I am wondering what is happening to me in this last year, as I have helplessy seen myself becoming less and less involved in performing publicly with my orchestra.

I have many years experience with concerts and I lost quite early the panic right before walking on stage, and the stress on stage; until recently I enjoyed playing for the audience, let people feel the emotions of a given piece of music together with us and possibly the soul of the author.

A couple years ago something changed – something broke, I could say. I felt that my most enjoyable moments happened at the rehearsals, usually around the last one, then the concert felt like an unnecessary burden. Getting dressed, preparing everything to look good and be able to move silently on stage looked like acting, bad acting.

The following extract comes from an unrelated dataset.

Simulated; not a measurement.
{"formula": "BaRuO4", "space_group": "P2_1/c", "property": "electric field gradients and quadrupole couplings", "method": {"name": "r²SCAN", "program": "dft", "known_error": "In our tests on 74 crystals, none a known magnet or with a U, 83 quadrupole couplings lay typically 10% from the measured ones, but small ones can be far off, and in four salts with nearly degenerate d orbitals Fe's Mössbauer splittings were mostly 1.6 to 3 times too large."}, "notes": ["The gradients are for atoms at rest. Vzz is the tensor's principal value of largest size. A coupling is the size of eQVzz/h, for the isotope's tabulated quadrupole moment Q (Stone, IAEA, INDC(NDS)-0833, 2021). A site's number counts its element's sites in the structure's order.", "The gradients are those of the magnetic state, whose order, uneven filling of the orbitals or slight distortion can give a site a gradient or an asymmetry that the structure's symmetry forbids. Where it makes a site's atoms differ, the largest is given. An NQR line leaves out the hyperfine field of that order, which would split it.", "The remaining notes are on the crystal's structure and ground state.", "r²SCAN can choose the wrong magnetic order, or give one to a crystal that really has none."], "caution": "The crystal's structure or ground state is in some doubt; see the notes after the results.", "structure": {"cell": {"a": 7.259, "b": 7.826, "c": 9.076, "beta": 126.64}, "sites": [["Ba", "4e", 0.1707, 0.1571, 0.2771], ["Ru", "4e", 0.3102, 0.6699, 0.1965], ["O", "4e", 0.1077, 0.6602, 0.6123], ["O", "4e", 0.1973, 0.5028, 0.2508], ["O", "4e", 0.3224, 0.621, 0.0111], ["O", "4e", 0.4038, 0.2263, 0.1272]], "relaxed_in": "r²SCAN", "starting_structure": "a calculated one from the Alexandria database"}, "values": {"sites": {"Ba": {"Vzz_1e21_V_per_m2": 9.52, "asymmetry": 0.13, "isotope": "137Ba", "quadrupole_coupling_size_MHz": 54.4, "highest_NQR_line_MHz": 27.3}, "Ru": {"Vzz_1e21_V_per_m2": -5.03, "asymmetry": 0.67, "isotope": "101Ru", "quadrupole_coupling_size_MHz": 55.9, "highest_NQR_line_MHz": 15.6}, "O1": {"Vzz_1e21_V_per_m2": 9.66, "asymmetry": 0.19, "Vzz_axis": "towards a neighbouring Ru", "isotope": "17O", "quadrupole_coupling_size_MHz": 5.98, "highest_NQR_line_MHz": 1.78}, "O2": {"Vzz_1e21_V_per_m2": 8.75, "asymmetry": 0.05, "Vzz_axis": "towards a neighbouring Ru", "isotope": "17O", "quadrupole_coupling_size_MHz": 5.42, "highest_NQR_line_MHz": 1.62}, "O3": {"Vzz_1e21_V_per_m2": 9.92, "asymmetry": 0.04, "Vzz_axis": "towards a neighbouring Ru", "isotope": "17O", "quadrupole_coupling_size_MHz": 6.14, "highest_NQR_line_MHz": 1.84}, "O4": {"Vzz_1e21_V_per_m2": 8.93, "asymmetry": 0.17, "Vzz_axis": "towards a neighbouring Ru", "isotope": "17O", "quadrupole_coupling_size_MHz": 5.53, "highest_NQR_line_MHz": 1.65}}}, "ground_state": {"method": "r²SCAN", "program": "dft", "energy_above_hull_meV_per_atom": 2, "magnetic_order": "antiferromagnetic"}, "notes_on_the_results": {"notes": ["By Löwdin's projections, O1's p orbital along the axis of Vzz holds 1.41 electrons, and the two across it 1.69 each on average; O3's p orbital along the axis of Vzz holds 1.41 electrons, and the two across it 1.69 each on average; O4's p orbital along the axis of Vzz holds 1.42 electrons, and the two across it 1.68 each on average. These counts move charge from anions to cations, so they compare only between sites with like neighbours, and to about 0.03 electron. They can explain a change of tens of percent in a gradient, but no smaller one.", "The remaining notes are on the crystal's structure and ground state.", "Without a U, the gap in r²SCAN of a compound with moments on an open d shell can be several times too narrow.", "The ground state leaves out spin–orbit coupling, which is strong on Ru, and can change or remove the moments, and with them the order and any gap."]}, "run_times": {"this_property": ["r²SCAN single point with electric field gradients (48 atoms, 48 k-points, spin-polarised): 36 s on 16 vCPUs (AMD EPYC).", "r²SCAN single point (48 atoms, 48 k-points, spin-polarised): 82 s on 16 vCPUs (Intel Xeon).", "Together these used 31 vCPU-minutes."]}}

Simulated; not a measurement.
{"material": "an amorphous solid of 72.2% SiO₂, 27.8% Na₂O by moles", "nominal_atomic_percent": {"Na": 18.53, "O": 57.4, "Si": 24.07}, "how_its_cells_were_made": "The learned potential PET-MAD-S 1.6 cooled 6 melts of about 98 atoms (starting temperature 3600 to 4200 K) at 79 to 93 K/ps, with its pressure corrected to DFT's, to 45% of their starting temperature, and then to 300 K in a few ps. VASP, in r²SCAN+rVV10 without spin, then relaxed each glass's atoms and volume at 0 K. Springs kept the hot anions from pairing. So fast a quench leaves more disorder than a real glass has, and the composition may really crystallise or unmix.", "cell": "Number 2 of 6. One cell's values scatter about the glass's.", "atoms_in_the_cell": {"Na": 18, "O": 55, "Si": 23}, "structure": {"method": "A learned potential's quench, last relaxed in r²SCAN+rVV10 by our DFT code.", "cubic_cell_side_angstrom": 10.976, "positions_angstrom": {"Na": [[10.26, 9.34, 6.76], [9.81, 2.42, 2.74], [4.48, 9.63, 1.98], [6.96, 0.92, 3.64], [4.96, 6.14, 6.95], [0.95, 3.88, 4.03], [0.65, 6.66, 9.94], [2.51, 4.94, 1.26], [2.69, 3.5, 8.6], [4.42, 2.78, 5.84], [7.91, 4.3, 4.95], [0.82, 3.13, 0.35], [7.36, 8.88, 1.69], [0.86, 6.74, 6.29], [4.71, 0.86, 8.56], [8.41, 6.61, 7.44], [10.24, 0.63, 9.51], [4.88, 4.75, 10.29]], "O": [[0.83, 4.49, 9.26], [2.28, 5.34, 5.3], [6.9, 10.81, 7.72], [3.01, 1.59, 7.31], [4.72, 6.41, 4.78], [9.9, 3.66, 7.5], [9.48, 6.55, 0.85], [7.17, 6.58, 10.58], [1.62, 0.23, 0.88], [7.0, 8.39, 8.72], [1.91, 10.47, 6.06], [9.22, 9.85, 8.64], [4.7, 4.13, 8.01], [7.15, 10.37, 10.35], [0.36, 1.55, 6.82], [9.27, 6.01, 3.44], [9.7, 7.39, 5.74], [8.98, 0.37, 3.11], [5.27, 1.3, 10.76], [8.15, 1.64, 9.06], [6.36, 2.31, 7.23], [7.02, 4.94, 7.02], [8.9, 8.67, 3.48], [5.71, 8.03, 2.85], [3.7, 1.36, 1.93], [3.9, 4.22, 3.52], [4.89, 6.87, 9.06], [0.71, 9.17, 10.46], [6.21, 5.37, 2.93], [5.3, 3.39, 1.46], [6.31, 10.87, 1.79], [8.18, 4.24, 0.45], [9.34, 5.51, 9.39], [10.88, 10.08, 4.48], [7.28, 6.96, 4.75], [9.8, 3.0, 10.07], [2.85, 6.62, 10.76], [2.19, 8.79, 1.68], [7.75, 1.78, 0.5], [8.77, 1.42, 6.5], [0.15, 4.71, 1.9], [10.64, 9.73, 1.84], [0.36, 7.23, 2.6], [3.23, 3.09, 10.87], [6.9, 3.72, 9.44], [3.09, 8.96, 9.35], [0.9, 8.14, 8.04], [1.98, 8.51, 4.3], [6.15, 2.94, 4.06], [1.35, 10.81, 8.53], [5.14, 8.34, 10.87], [10.05, 3.12, 4.93], [1.17, 2.27, 2.48], [2.87, 6.48, 2.91], [2.24, 0.0, 3.48]], "Si": [[6.64, 0.57, 0.43], [5.98, 6.79, 3.74], [5.47, 3.91, 3.01], [4.31, 2.29, 0.73], [1.85, 7.72, 2.87], [2.13, 1.07, 2.24], [3.78, 7.68, 10.09], [8.85, 7.3, 4.41], [3.39, 5.62, 4.23], [10.29, 4.15, 9.0], [9.8, 10.03, 3.23], [7.59, 1.33, 7.6], [10.05, 2.47, 6.36], [6.26, 3.86, 7.9], [8.09, 2.89, 10.31], [1.72, 0.7, 7.16], [1.52, 10.05, 4.57], [7.68, 9.9, 8.88], [8.53, 5.68, 10.83], [6.17, 7.58, 9.83], [10.31, 6.02, 2.18], [1.01, 9.71, 0.97], [1.49, 9.23, 8.99]]}}, "density": {"method": "The volume that VASP's r²SCAN+rVV10 gave after the learned potential's quench.", "known_error": "It was 4% from the measured density (root mean square) in 45 oxide glasses and dense films.", "g_per_cm3": 2.44}, "thermal_conductivity": {"method": "Calculated by the harmonic theory of Allen and Feldman, in r²SCAN+rVV10 without spin, by our plane-wave PAW DFT code. That relaxed the cell's atoms again at its volume, to 0.003 eV/Å, and found its force constants by perturbation theory, at 500 eV and Γ. They were interpolated to 4×4×4 wavevectors, with the long-ranged forces of the Born charges. A mode's diffusivity sums its couplings to the others by the heat flux, and we gave that sum's delta function a Gaussian's standard deviation of 1.3 meV, which is four spacings of the lower half of the modes. The modes have Bose–Einstein statistics, and the structure is frozen at every temperature. Anharmonicity, the long free paths of sound waves, any electrons' heat and a film's interfaces are left out.", "known_error": "It usually reads low, and it failed its check on films. For about 55 bulk oxide glasses at room temperature, it gave a median 0.8 of the measured value, and 0.65 to 1.1 for eight in ten. About a quarter of those were measured as diffusivities, which we multiplied by our own heat capacities. For 19 oxide and nitride films the median was 0.8 too, but that range was 0.5 to 1.6, and it predicted the changes between one laboratory's films no better than assuming none. In–Zn and In–Ga–Zn oxides read 0.45 to 0.75, and no oxide of Hf or Zr could be checked. Other temperatures are nearly unchecked, and the cold values can be much lower still, as Si₃N₄'s was at 100 K.", "at_300_k_w_per_m_k": 0.785, "along_x_y_and_z_at_300_k_w_per_m_k": [0.85, 0.858, 0.646], "by_temperature_w_per_m_k": {"100 K": 0.443, "150 K": 0.583, "200 K": 0.673, "250 K": 0.737, "300 K": 0.785, "400 K": 0.85, "500 K": 0.892, "600 K": 0.919}}, "dielectric_response": {"method": "Perturbation theory in r²SCAN+rVV10 by our DFT code, on a shifted 2×2×2 mesh, with the ions' part from the harmonic modes at Γ. One soft mode can dominate that part in a cell.", "known_error": "These weren't themselves checked against measurements. In 356 oxide cells both constants were a median 2% above those of a method in VASP, whose static constant erred by about 25% against measured oxides. That one was 1.6 to 1.8 times too high for five of nine films with much La or Zr, and only 0.4 to 0.6 of the four highest measured constants, those of Nb₂O₅, SrTa₂O₆, LaLuO₃ and a bismuth borate.", "electronic_dielectric_constant": 2.25, "static_dielectric_constant": 6.22, "mean_born_charges_e": {"Na": 1.07, "O": -1.59, "Si": 2.97}}, "run_times": ["r²SCAN+rVV10 relaxation, perturbation theory with a field and Allen–Feldman sums in our DFT code (96 atoms): 427 s on 16 vCPUs (AMD EPYC)."]}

I talked about that with my drums teacher and he described how he feels instead. I could clearly understand how he feels the responsibility of playing well at concerts, how concerts are the necessary final step of a long preparation. But something in me is disillusioned. Even at concerts that I attend as part of the audience, the magic is gone. Still, I feel the musicians closer than before; I feel I am on stage too and we are not part of the show, because we are part of the backstage. I fell in the backstage and can’t (won’t?) get back to the limelight.

I don’t know if I will be happy to play at concerts again; I don’t really care now. What is important at the moment is that I understand what is the most important thing for me instead, get it to perfection and move on. It is maybe the attention to movement (see all posts about that!), the timeless practice of a small quirk, finding the sparkles of joy in other musicians’ concerts. For example, I totally love how relaxed and focused are the players of Combattimento Consort of Amsterdam, while playing Bach’s Christmas Oratorium:

Starting from the conductor, I see so much enthusiasm, closeness, confidence, flow, fun. There is even a moment when the conductor lets the string quartet play on their own, and simply listens to them. This is definitely how I would like to feel on stage.